------ Passage shown
It's like feminism. Just because women in Euro-America are giving up work in favour of becoming consumerism driven (largely) yummy-mummies, the rest of us are forced to reckon with the world as having become 'post-feminist'! Just try to run past that logic anywhere outside Euro-America and you sound like retrogressive and not post-anything at all really! Similarly, the likes of Zizek and theri pampered kin reckon that the world is supposed to have become bored of political protest, shouting in the street, or so it seems. In Zizek's Europe, the only reason one would put on our black march shoes would be for comforting the soul and not ousting a regime, but then really chicken soup is better and easier to do!
I heard this relentless attack on the 'rest of the world' by Zizek and empathised with a friend who did out his Christian soft spot, to which Zizek replied - "fuck you, i am christian and proud of it." We heard Zizek indulgently and a week later, images of monks in Burma began to flood the screens - tv, internet, newspapers, to say nothing of the frenetic activity in blogosphere! So perhaps Zizek did have a point - the middle classes in Euro-America protest in namby-pamby way (blogs, for example) and politics is reduced to its virtual version. And in the non-middle class world, non Euro-American world this world of namby-pamby, softly softly, please can i protest today, sort of way, protest has absolutely no connect with the polity and the polity has no regard for it.
But in recent months Nepal, Burma, Bangladesh, India, Pakistan - protest here is not made up of the middle classes. Or that they do not form its only or dominant platform. Because ultimately here what is at stake is not a politics of solace, of feel-good, of soft-power, but of what tomorrow looks like and how you can limit the opponent from defining it completely. Realpolitik. So perhaps Zizek was right about the middle classes - but except he was not. He critiqued protest more than he criticised power in his talk. And like a good Christian European philosopher forgot to mention, remember that he was talking about and from a culturally specific position and that there was a whole world that thrived outside it. Even if blogosphere does not, the monks in Burma have showed Zizek his relative place.

1 comment:

Anonymous said...

Hey cool - but would have liked to know more about the subject on which Zizek was talking - what was the title of his talk?
You go girl, and yes, not everyone marches with a Christian sentiment!!!
------------
### What you need to do
According to the blog post on Zizek and protest, images of what began to flood the screens a week after his talk was heard?
------ Raw data
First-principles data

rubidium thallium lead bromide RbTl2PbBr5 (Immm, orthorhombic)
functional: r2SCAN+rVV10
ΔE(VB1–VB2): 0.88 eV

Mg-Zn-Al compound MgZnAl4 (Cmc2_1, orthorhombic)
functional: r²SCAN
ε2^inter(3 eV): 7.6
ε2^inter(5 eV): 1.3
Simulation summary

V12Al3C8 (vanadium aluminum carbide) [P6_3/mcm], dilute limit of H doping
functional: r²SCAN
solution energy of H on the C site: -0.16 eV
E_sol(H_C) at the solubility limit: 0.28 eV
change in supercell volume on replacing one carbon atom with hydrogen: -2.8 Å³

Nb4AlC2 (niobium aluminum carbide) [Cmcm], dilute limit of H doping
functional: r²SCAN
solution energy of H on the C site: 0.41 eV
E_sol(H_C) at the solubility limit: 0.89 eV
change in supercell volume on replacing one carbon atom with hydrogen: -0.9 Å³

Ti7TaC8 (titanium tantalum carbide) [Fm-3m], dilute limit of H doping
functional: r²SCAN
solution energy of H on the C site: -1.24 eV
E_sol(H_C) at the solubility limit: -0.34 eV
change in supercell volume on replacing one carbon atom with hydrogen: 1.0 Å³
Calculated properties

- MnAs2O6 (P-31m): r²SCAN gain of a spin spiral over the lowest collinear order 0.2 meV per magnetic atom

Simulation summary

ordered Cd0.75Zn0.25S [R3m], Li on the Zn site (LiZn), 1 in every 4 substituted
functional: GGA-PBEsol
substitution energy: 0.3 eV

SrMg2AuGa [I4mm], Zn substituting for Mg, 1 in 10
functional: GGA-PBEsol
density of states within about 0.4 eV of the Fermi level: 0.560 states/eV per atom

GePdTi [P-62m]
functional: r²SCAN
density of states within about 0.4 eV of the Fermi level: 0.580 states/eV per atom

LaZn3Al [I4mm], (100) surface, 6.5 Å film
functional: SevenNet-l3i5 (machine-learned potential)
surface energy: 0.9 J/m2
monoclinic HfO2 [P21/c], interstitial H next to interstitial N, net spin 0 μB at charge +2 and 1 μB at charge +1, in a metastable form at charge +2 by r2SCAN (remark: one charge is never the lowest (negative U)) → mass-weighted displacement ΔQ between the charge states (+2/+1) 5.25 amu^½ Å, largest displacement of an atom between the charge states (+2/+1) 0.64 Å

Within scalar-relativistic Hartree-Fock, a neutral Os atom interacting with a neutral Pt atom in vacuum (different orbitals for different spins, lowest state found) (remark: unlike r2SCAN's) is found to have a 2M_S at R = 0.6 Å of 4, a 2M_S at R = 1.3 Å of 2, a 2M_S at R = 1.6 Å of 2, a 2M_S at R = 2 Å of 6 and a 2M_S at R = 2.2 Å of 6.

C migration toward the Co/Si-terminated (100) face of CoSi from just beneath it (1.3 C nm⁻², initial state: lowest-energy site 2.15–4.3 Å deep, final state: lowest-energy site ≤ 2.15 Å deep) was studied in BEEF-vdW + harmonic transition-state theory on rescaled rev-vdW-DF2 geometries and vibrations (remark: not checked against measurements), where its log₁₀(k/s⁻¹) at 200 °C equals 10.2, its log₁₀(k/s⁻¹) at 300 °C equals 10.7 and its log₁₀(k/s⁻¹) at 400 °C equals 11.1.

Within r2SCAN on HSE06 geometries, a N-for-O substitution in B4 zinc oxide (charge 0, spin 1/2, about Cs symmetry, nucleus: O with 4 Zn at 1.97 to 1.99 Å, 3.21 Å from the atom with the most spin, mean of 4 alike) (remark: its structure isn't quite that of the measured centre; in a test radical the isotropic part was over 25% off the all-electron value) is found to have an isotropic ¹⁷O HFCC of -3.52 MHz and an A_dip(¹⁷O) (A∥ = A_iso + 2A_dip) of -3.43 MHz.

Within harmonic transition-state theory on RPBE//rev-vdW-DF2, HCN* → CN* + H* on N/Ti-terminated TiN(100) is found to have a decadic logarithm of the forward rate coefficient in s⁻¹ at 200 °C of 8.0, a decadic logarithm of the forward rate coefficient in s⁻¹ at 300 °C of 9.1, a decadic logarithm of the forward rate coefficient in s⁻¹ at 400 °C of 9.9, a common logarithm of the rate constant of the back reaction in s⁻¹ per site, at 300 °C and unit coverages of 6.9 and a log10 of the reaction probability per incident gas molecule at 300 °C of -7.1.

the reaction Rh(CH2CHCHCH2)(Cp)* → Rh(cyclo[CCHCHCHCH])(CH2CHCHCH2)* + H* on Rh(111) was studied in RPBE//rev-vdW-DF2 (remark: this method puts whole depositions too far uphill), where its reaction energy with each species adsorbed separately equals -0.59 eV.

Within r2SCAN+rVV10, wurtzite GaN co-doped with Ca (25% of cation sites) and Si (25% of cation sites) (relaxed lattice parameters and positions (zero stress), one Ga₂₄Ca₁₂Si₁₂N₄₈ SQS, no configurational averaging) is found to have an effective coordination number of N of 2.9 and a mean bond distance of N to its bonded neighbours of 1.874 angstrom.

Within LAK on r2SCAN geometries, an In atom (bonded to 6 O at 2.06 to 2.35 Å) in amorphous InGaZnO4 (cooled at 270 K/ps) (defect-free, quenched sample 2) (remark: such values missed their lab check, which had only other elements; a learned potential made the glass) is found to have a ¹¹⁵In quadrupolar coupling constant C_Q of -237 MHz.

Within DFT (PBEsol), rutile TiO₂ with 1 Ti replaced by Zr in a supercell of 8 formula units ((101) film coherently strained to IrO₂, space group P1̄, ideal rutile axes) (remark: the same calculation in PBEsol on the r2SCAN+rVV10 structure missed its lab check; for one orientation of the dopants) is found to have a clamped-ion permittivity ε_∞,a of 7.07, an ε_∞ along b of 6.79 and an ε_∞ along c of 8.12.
------------
### Answer box
Images of monks in Burma.